Thursday, February 09, 2006

Worth The Wait

You know, I never had a Valentine growing up. Always wanted one, wanted a new one every year. It just never happened.

Every summer I spent the break working at my Uncle's arcade and pizza place. A teenager away from her friends and surrounded by college kids and adults she can't socialize with (my Uncle was more strict than my Father, because he was scared of my Father) can get pretty lonely. Even worse is when your customers are your age but you don't know a soul.

When I was 15 I had just gotten out of my awkward stage and suddenly had curves that were attracting attention. I looked more like 18 and had passed for 21 (once, but that took a lot of flirting). I was dreaming of romance, great dates and handsome boyfriends. I couldn't wait for flowers, jewelry and a sonnet or two to come my way.

The only problem was that while I was dreaming of a poet writing knight in shinning armor, the boys were just dreaming of getting into my bra.

My naive romantic notions and the combination of loneliness and boredom are how I found myself taking a walk on a deserted beach with a complete stranger.

He was handsome, he convinced me he thought I was beautiful and he asked me to go for a walk on the beach during my break. How did he know that that is exactly what I had decided was the most romantic thing in the world? It must be a sign from God!

A small warning went off in my head when none of the other kids he was with came with us (though, if they did, that should have been a red flag too). But he strolled slowly along with me, even grabbed my hand. Ah, how romantic.

I chattered on and on about my summer and how bored I was. What my plans were for school. He kept looking ahead and then steered us towards the back of an empty restaurant with a patio on the beach.

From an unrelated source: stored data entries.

First-principles data

## Ta(HBr)(NH)Br3* → Ta(NH)Br3* + HBr* on the N-terminated ε-TaN(10-11) surface
RPBE//rev-vdW-DF2 results
remark: the top lies below the separated reactants or products
transition-state energy relative to the adsorbed reactant: -0.28 eV

## gaseous InH2(NHtBu), name: (tert-butylamido)dihydridoindium
binary-encounter-Bethe (BEB) theory on Hartree-Fock orbitals with an ωB97M-V threshold results
remark: not checked against measurements
electron-impact ionization rate constant (Maxwellian EEDF, Te = 2 eV): 5.2e-16 m³/s
electron-impact ionization rate constant (Maxwellian EEDF, Te = 3 eV): 3.8e-15 m³/s
electron-impact ionization rate constant (Maxwellian EEDF, Te = 5 eV): 2.3e-14 m³/s
electron-impact ionization rate constant (Maxwellian EEDF, Te = 10 eV): 1.2e-13 m³/s

## zinc-blende SiGe, substitutional vanadium impurity at the silicon site, an ordered alloy, in its lowest form at each charge
HSE06 results
remark: not checked against measurements
ΔEf (q = -1, EF = E_VBM) at a hydrostatic volume change ΔV/V0 = -1.5%: 58 meV
ΔEf (q = -1, EF = E_VBM) at a hydrostatic volume change ΔV/V0 = +1.5%: -59 meV
formation enthalpy change of the defect in charge state -1 with -2% equibiaxial strain in the (001) plane, Fermi energy at the valence-band edge: -25 meV
formation enthalpy change of the defect in charge state -1 with +2% equibiaxial strain in the (001) plane, Fermi energy at the valence-band edge: -294 meV
change in defect formation energy at -1% strain under uniaxial stress along [110], charge state -1, Fermi level at the VBM: -51 meV
change in defect formation energy at +1% strain under uniaxial stress along [110], charge state -1, Fermi level at the VBM: -69 meV

## Ni solute at the Σ5(210)[001] STGB in bcc Mo, one solute atom per 0.89 nm²
PBEsol results
remark: only its sign in r2SCAN was checked against measurements
free-surface minus interface segregation energy per solute atom (Rice-Wang, negative = embrittling), with the most stable site on either fracture surface: -0.30 eV

## gaseous CoFCl, name: chlorofluorocobalt
ωB97X-D3(BJ) results
harmonic wave number ν̃ of vibration 1 of 4 in order of increasing energy: 118 1/cm
harmonic wave number ν̃ of vibration 2 of 4 in order of increasing energy: 122 1/cm
harmonic wave number ν̃ of vibration 3 of 4 in order of increasing energy: 411 1/cm
harmonic wave number ν̃ of vibration 4 of 4 in order of increasing energy: 691 1/cm

## silicon-I, arsenic–carbon defect pair (As(Si)–C(i)), net spin 1 μB at charge 0 and 0 μB at charge -1
r2SCAN results
remark: it has rearranged away from the named sites; this method missed its lab check
acceptor ionization energy (0/-1): 0.57 eV
(0/-1) acceptor level below the conduction band: 0.20 eV

## In-Ga-Zn oxide (amorphous, 1:4:1 metal atomic ratio), In atom (with a share of the trapped electrons; neighbours O at 2.03, 2.21, 2.52 and 2.55 Å; nearest metal Ga at 2.59 Å; 2.82 Å from the defect) at an O vacancy holding one H (charge -1; as H on metal; the missing O was bonded to 3 Ga; nearest metals Ga at 1.8 Å, Ga at 2.0 Å, Ga at 2.3 Å, In at 2.8 Å and Ga at 2.9 Å)
r2SCAN results
remark: not checked against measurements; a learned potential made the glass; metals trap two of the electrons, and in HSE06 such forms are almost never as stable as charge +1; includes a lasting rearrangement of the glass; without the cell's charged background, about 0.2 eV higher per unit of positive charge; with the core hole its sign may differ
In 1s binding energy shift in the initial-state approximation, relative to the In mean in the pristine film: 0.62 eV
In 1s binding energy shift without final-state effects, relative to the same atom in the absence of the defect: 0.40 eV

## aqueous cleavage of the Si-O bond of Si(OSiH3)2(OH)-OSiH3 (a cluster model of SiO2) by water (helped by acetic acid), 3 further explicit waters, etchant at 1 mol/L, associative path
PBE0-D3(BJ)/SMD//B3LYP-D4 results
remark: this method missed its lab check
Gibbs free energy of activation ΔG‡ at 25 °C for the greatest climb from the reactants or any previously reached minimum: 80.3 kJ/mol
log10 of the per-bond transition state theory rate in s⁻¹ at 25 °C in 1 M etchant: -1.3

## gas-phase dissociative electron attachment e⁻ + Al(NMe2) → Al⁻ + NMe2
ωB97M-V//ωB97X-D3(BJ) results
remark: not checked against measurements
0 K thermochemical limit for the reaction: 3.48 eV

## amorphous HfO2 with 6.7 OH per nm², reaction [C4H10O3P]H* + Hf(NEtMe)4 → [C4H10O3P]Hf(NEtMe)3* + HNEtMe (Hf(NEtMe)4 = tetrakis(ethylmethylamido)hafnium) at a full inhibitor layer of butylphosphonic acid (bound by BuPO3H2 + OH* → PC4H10O3* + H2O; 3.3 per nm²), 1.19 nm² cell, gas at 10 Pa
transition-state theory on HSE06-D3(BJ)//r2SCAN+rVV10 results
remark: not checked against measurements; from a constrained structure, not a true saddle; one patch of a glass that a learned potential made; with estimated vibrations
Arrhenius activation energy for reaction from the adsorbed state (250 °C): 0.51 eV
log10 of the first-order rate constant for reaction of the adsorbed species, in s⁻¹, at 250 °C: 4.5
decadic logarithm of the reverse reaction rate constant, k in s⁻¹, at 250 °C: 2.7
base-10 logarithm of the reactive sticking coefficient, 250 °C: -9.1

## cyclo[C(CC)CCC(CH3)(O)CHCH](ads) on Ru(10-11)
optB88-vdW//rev-vdW-DF2 results
remark: the same calculation in rev-vdW-DF2 missed its lab check
ΔE_form with CH4, H2O and H2 gases as the energy reference: 9.33 eV

## amorphous WO3 with 4.1 OH/nm² (model of the native oxide on W), bis(2,4-dimethylpentadienyl)ruthenium adsorbed, 1.46 nm² cell
r2SCAN+rVV10 results
remark: one patch of a glass that a learned potential made
d_min(Ru_molecule–H_surface): 2.43 Å
net Bader charge on the adsorbed molecule: 0.14 e

## wurtzite AlN (space group P63mc), Ge on Al's site, charge 0, spin 1/2, about Cs symmetry, nucleus: N with 3 Al at 1.86 to 1.89 Å and 1 Ge at 2.00 Å, 2.0 Å from the atom with the most spin
HSE06 results
remark: this charge is never the stable one
smallest-magnitude principal value of the ¹⁴N hyperfine tensor: 68.3 MHz
¹⁴N A-tensor eigenvalue of intermediate magnitude: 68.6 MHz
largest-magnitude principal value of the ¹⁴N hyperfine tensor: 85.1 MHz
core-polarization correction to the ¹⁴N Fermi-contact hyperfine coupling: -4.27 MHz

## an O vacancy near the interface of HfO2/SiO2 on Si(001), 1.1 Å into the amorphous HfO2 from interface 2, the first interface of SiO2 with HfO2, total charge 0, reaction: the O vacancy + H2 → 2 H on its cations
HISS results
remark: one path at one site in one model; the start was held apart, and is no minimum; the H2 is bound to the site; not checked against measurements
total-energy change from initial to final state: -2.62 eV

## scandium trialuminide (space group Pm-3m, cubic), freestanding 1.16-nm-diameter nanowire oriented along the [110] direction, 36 atoms per repeat, as Al27Sc9
PBEsol on rescaled r2SCAN geometries results
DOS at EF: 0.743 states/(eV atom)

## hydrogenated amorphous silicon carbonitride (SiCN:H) with 21% H (modelled as Si46N32C26H28), reaction Si-C + H2O → Si-OH + H-C of one molecule with one Si-C bond, at one 1.92 Å bond picked for a low transition state, with the attacked Si bonded to 2 N and 2 C, and the leaving C to 1 H and 3 Si at angles of 84°, 111° and 113° to the bond, at the transition state
r2SCAN+rVV10 results
remark: the glass is a bond-switching model; other bonds change too; the highest of 2 saddles; a higher saddle may lie on the way
distance of the departing carbon atom from the attacked silicon atom: 2.59 Å
interatomic distance from the attacked Si center to the O of the reacting molecule: 1.68 Å
distance between the attacking molecule's oxygen and the transferring hydrogen: 1.02 Å
separation between the departing carbon and the hydrogen being transferred: 2.72 Å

He took a seat next to me, then moved facing me as I was pointing out stars and smelling the air. Then, he moved in for the kill.

"Your so cute!"
"Who, me, ah thanks? Did you see that? I wonder if that is a comet?"
"Yeah, I mean, it is so cute that your nervous. It's cute."
"Nervous, about what?"
"You know..." He pushed my hair behind my ear and smiled.
RED FLAG ALARM
"No, I don't know.."
"Come on, 'a walk on the beach', you know what that means." He leaned in to kiss me.
"Yeah, it means a walk on the beach!"
"No, it means, you know 'a walk on the beach'. Come here."
"Ah, you know I just turned 15 right?" That stopped him.
"What?"
"Yeah, I just turned 15, how old are you."
"19, what do you mean you just turned 15!"
His face changed and he looked really angry, only he wasn't moving away from me.
"Yeah, just yesterday. It was my birthday. Oh, I am so glad to be 15. My Dad, yeah, he is a cop, he treats me like such a baby. He is so psycho. I mean, if he knew I was here with you. You don't want to know."
"Your Dad is a cop? Let's go."
"Hey, I was looking at the stars!"
"Yeah, but we didn't come here to do that. We came here to, you know..forget it, let's go!"
"I told you, I came to WALK on the beach!"
"Yeah, well when your more mature, you'll understand."
"I am mature. You didn't even realize I was only 15!"
"Yeah, well, I usually date mature girls and they know how to handle themselves."
"Gee, I'm sorry."
"It's ok. Just make sure you don't do it again. Not everyone is a gentleman like I am."
"Oh my gosh. I didn't know. I really just wanted to go for a walk on the beach."
"Well, now you know."

For some reason. I felt horrible then. He grabbed my hand and walked me back across the street. I went back to work with my face flaming. I actually whispered "Sorry" to him. His eyes were already checking out the crowd.
"Don't worry about it kid."

Later I saw him going on another "walk on the beach". I wonder if she was "mature" enought to know what that really was.

After my shift I went out onto the roof patio to talk to God. I was so frustrated. He was cute. I am so stupid. Why didn't I just at least kiss him? I am such a baby! I don't understand God, it never works out for me with anyone!

Then I took a breath and was silent for awhile. I watched the late night crowd walk below. Drunk girls wheeling around. Guys grabbing them here and there. Someone throwing up in the corner. A couple screaming at each other in the middle of the street. So many guys to chose from, but I really hoped my special love wasn't down there.

"God, whoever you have for me must be really special. I keep thinking people are special, but they are never "the One". He must be really worth the wait."

Three years later I met my husband and I haven't regretted the waiting for him not one bit. And I have had my true Valentine for over ten years now. Thank God I didn't throw away being "immature" for someone who was never going to be worth it anyway.